* WORK REQUEST: Exactly as shown below, retype every line of the data.
** Opening DATA EXTRACT block **
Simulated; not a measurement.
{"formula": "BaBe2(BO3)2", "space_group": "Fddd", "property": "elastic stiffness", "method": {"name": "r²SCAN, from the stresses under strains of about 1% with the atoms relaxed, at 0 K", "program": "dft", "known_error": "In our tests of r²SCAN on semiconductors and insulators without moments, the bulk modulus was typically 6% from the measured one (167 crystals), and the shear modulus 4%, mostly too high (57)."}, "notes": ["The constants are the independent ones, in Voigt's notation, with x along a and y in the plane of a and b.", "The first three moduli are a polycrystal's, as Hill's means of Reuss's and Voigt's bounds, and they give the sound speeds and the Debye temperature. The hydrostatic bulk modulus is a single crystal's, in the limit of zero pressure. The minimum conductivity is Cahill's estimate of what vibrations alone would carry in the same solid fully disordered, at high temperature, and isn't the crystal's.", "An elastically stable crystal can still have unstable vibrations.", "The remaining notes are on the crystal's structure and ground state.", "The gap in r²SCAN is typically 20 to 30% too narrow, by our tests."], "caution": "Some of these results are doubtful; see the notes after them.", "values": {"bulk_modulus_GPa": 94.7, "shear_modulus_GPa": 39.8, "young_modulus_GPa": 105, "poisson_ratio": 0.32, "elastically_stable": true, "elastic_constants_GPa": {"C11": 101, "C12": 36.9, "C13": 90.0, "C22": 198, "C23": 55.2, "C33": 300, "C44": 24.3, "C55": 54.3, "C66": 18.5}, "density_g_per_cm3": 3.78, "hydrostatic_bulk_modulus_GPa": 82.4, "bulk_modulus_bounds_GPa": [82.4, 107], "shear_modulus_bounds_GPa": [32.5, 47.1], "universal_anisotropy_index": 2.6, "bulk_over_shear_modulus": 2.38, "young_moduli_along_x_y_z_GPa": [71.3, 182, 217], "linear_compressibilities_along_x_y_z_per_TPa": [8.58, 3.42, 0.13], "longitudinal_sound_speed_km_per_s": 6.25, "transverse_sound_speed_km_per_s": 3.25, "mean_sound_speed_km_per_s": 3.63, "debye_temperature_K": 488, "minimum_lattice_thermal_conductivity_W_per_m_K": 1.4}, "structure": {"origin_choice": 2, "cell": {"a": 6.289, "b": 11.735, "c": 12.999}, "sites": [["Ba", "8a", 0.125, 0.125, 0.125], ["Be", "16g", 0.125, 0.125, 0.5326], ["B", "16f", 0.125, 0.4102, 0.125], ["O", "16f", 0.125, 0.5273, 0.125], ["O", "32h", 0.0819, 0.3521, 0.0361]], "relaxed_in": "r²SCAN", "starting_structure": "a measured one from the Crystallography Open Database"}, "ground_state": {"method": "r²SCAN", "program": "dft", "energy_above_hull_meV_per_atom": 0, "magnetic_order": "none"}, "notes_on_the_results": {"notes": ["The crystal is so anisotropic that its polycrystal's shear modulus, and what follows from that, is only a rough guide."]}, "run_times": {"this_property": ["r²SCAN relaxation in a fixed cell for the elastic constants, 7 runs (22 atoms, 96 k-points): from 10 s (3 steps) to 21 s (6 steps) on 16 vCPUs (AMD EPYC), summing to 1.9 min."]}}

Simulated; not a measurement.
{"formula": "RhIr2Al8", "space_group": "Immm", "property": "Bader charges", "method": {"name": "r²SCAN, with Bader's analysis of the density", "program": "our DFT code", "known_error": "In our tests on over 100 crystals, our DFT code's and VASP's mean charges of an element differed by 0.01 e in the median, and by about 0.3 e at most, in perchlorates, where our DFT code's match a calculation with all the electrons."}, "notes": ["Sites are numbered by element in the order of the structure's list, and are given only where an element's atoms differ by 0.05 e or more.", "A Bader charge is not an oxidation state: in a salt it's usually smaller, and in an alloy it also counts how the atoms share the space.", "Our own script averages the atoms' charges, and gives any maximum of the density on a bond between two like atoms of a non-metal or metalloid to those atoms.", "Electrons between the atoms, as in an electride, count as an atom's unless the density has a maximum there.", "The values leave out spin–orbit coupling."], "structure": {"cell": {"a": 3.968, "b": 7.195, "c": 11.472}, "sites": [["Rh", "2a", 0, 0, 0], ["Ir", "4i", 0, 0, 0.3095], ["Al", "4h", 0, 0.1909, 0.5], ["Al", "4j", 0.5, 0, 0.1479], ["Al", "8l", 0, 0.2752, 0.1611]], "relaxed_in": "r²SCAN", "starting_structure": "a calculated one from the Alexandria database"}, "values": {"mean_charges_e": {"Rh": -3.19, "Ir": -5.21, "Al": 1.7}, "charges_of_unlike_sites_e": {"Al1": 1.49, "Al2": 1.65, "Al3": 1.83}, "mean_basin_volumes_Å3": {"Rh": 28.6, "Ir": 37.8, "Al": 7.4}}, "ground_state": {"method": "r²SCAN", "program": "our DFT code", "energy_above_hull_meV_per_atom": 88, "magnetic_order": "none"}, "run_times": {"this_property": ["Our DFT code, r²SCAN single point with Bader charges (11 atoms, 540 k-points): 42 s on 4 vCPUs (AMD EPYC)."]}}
** Closing DATA EXTRACT block **
* COMPLETED TASK:
Simulated; not a measurement.
{"formula": "BaBe2(BO3)2", "space_group": "Fddd", "property": "elastic stiffness", "method": {"name": "r²SCAN, from the stresses under strains of about 1% with the atoms relaxed, at 0 K", "program": "dft", "known_error": "In our tests of r²SCAN on semiconductors and insulators without moments, the bulk modulus was typically 6% from the measured one (167 crystals), and the shear modulus 4%, mostly too high (57)."}, "notes": ["The constants are the independent ones, in Voigt's notation, with x along a and y in the plane of a and b.", "The first three moduli are a polycrystal's, as Hill's means of Reuss's and Voigt's bounds, and they give the sound speeds and the Debye temperature. The hydrostatic bulk modulus is a single crystal's, in the limit of zero pressure. The minimum conductivity is Cahill's estimate of what vibrations alone would carry in the same solid fully disordered, at high temperature, and isn't the crystal's.", "An elastically stable crystal can still have unstable vibrations.", "The remaining notes are on the crystal's structure and ground state.", "The gap in r²SCAN is typically 20 to 30% too narrow, by our tests."], "caution": "Some of these results are doubtful; see the notes after them.", "values": {"bulk_modulus_GPa": 94.7, "shear_modulus_GPa": 39.8, "young_modulus_GPa": 105, "poisson_ratio": 0.32, "elastically_stable": true, "elastic_constants_GPa": {"C11": 101, "C12": 36.9, "C13": 90.0, "C22": 198, "C23": 55.2, "C33": 300, "C44": 24.3, "C55": 54.3, "C66": 18.5}, "density_g_per_cm3": 3.78, "hydrostatic_bulk_modulus_GPa": 82.4, "bulk_modulus_bounds_GPa": [82.4, 107], "shear_modulus_bounds_GPa": [32.5, 47.1], "universal_anisotropy_index": 2.6, "bulk_over_shear_modulus": 2.38, "young_moduli_along_x_y_z_GPa": [71.3, 182, 217], "linear_compressibilities_along_x_y_z_per_TPa": [8.58, 3.42, 0.13], "longitudinal_sound_speed_km_per_s": 6.25, "transverse_sound_speed_km_per_s": 3.25, "mean_sound_speed_km_per_s": 3.63, "debye_temperature_K": 488, "minimum_lattice_thermal_conductivity_W_per_m_K": 1.4}, "structure": {"origin_choice": 2, "cell": {"a": 6.289, "b": 11.735, "c": 12.999}, "sites": [["Ba", "8a", 0.125, 0.125, 0.125], ["Be", "16g", 0.125, 0.125, 0.5326], ["B", "16f", 0.125, 0.4102, 0.125], ["O", "16f", 0.125, 0.5273, 0.125], ["O", "32h", 0.0819, 0.3521, 0.0361]], "relaxed_in": "r²SCAN", "starting_structure": "a measured one from the Crystallography Open Database"}, "ground_state": {"method": "r²SCAN", "program": "dft", "energy_above_hull_meV_per_atom": 0, "magnetic_order": "none"}, "notes_on_the_results": {"notes": ["The crystal is so anisotropic that its polycrystal's shear modulus, and what follows from that, is only a rough guide."]}, "run_times": {"this_property": ["r²SCAN relaxation in a fixed cell for the elastic constants, 7 runs (22 atoms, 96 k-points): from 10 s (3 steps) to 21 s (6 steps) on 16 vCPUs (AMD EPYC), summing to 1.9 min."]}}

Simulated; not a measurement.
{"formula": "RhIr2Al8", "space_group": "Immm", "property": "Bader charges", "method": {"name": "r²SCAN, with Bader's analysis of the density", "program": "our DFT code", "known_error": "In our tests on over 100 crystals, our DFT code's and VASP's mean charges of an element differed by 0.01 e in the median, and by about 0.3 e at most, in perchlorates, where our DFT code's match a calculation with all the electrons."}, "notes": ["Sites are numbered by element in the order of the structure's list, and are given only where an element's atoms differ by 0.05 e or more.", "A Bader charge is not an oxidation state: in a salt it's usually smaller, and in an alloy it also counts how the atoms share the space.", "Our own script averages the atoms' charges, and gives any maximum of the density on a bond between two like atoms of a non-metal or metalloid to those atoms.", "Electrons between the atoms, as in an electride, count as an atom's unless the density has a maximum there.", "The values leave out spin–orbit coupling."], "structure": {"cell": {"a": 3.968, "b": 7.195, "c": 11.472}, "sites": [["Rh", "2a", 0, 0, 0], ["Ir", "4i", 0, 0, 0.3095], ["Al", "4h", 0, 0.1909, 0.5], ["Al", "4j", 0.5, 0, 0.1479], ["Al", "8l", 0, 0.2752, 0.1611]], "relaxed_in": "r²SCAN", "starting_structure": "a calculated one from the Alexandria database"}, "values": {"mean_charges_e": {"Rh": -3.19, "Ir": -5.21, "Al": 1.7}, "charges_of_unlike_sites_e": {"Al1": 1.49, "Al2": 1.65, "Al3": 1.83}, "mean_basin_volumes_Å3": {"Rh": 28.6, "Ir": 37.8, "Al": 7.4}}, "ground_state": {"method": "r²SCAN", "program": "our DFT code", "energy_above_hull_meV_per_atom": 88, "magnetic_order": "none"}, "run_times": {"this_property": ["Our DFT code, r²SCAN single point with Bader charges (11 atoms, 540 k-points): 42 s on 4 vCPUs (AMD EPYC)."]}}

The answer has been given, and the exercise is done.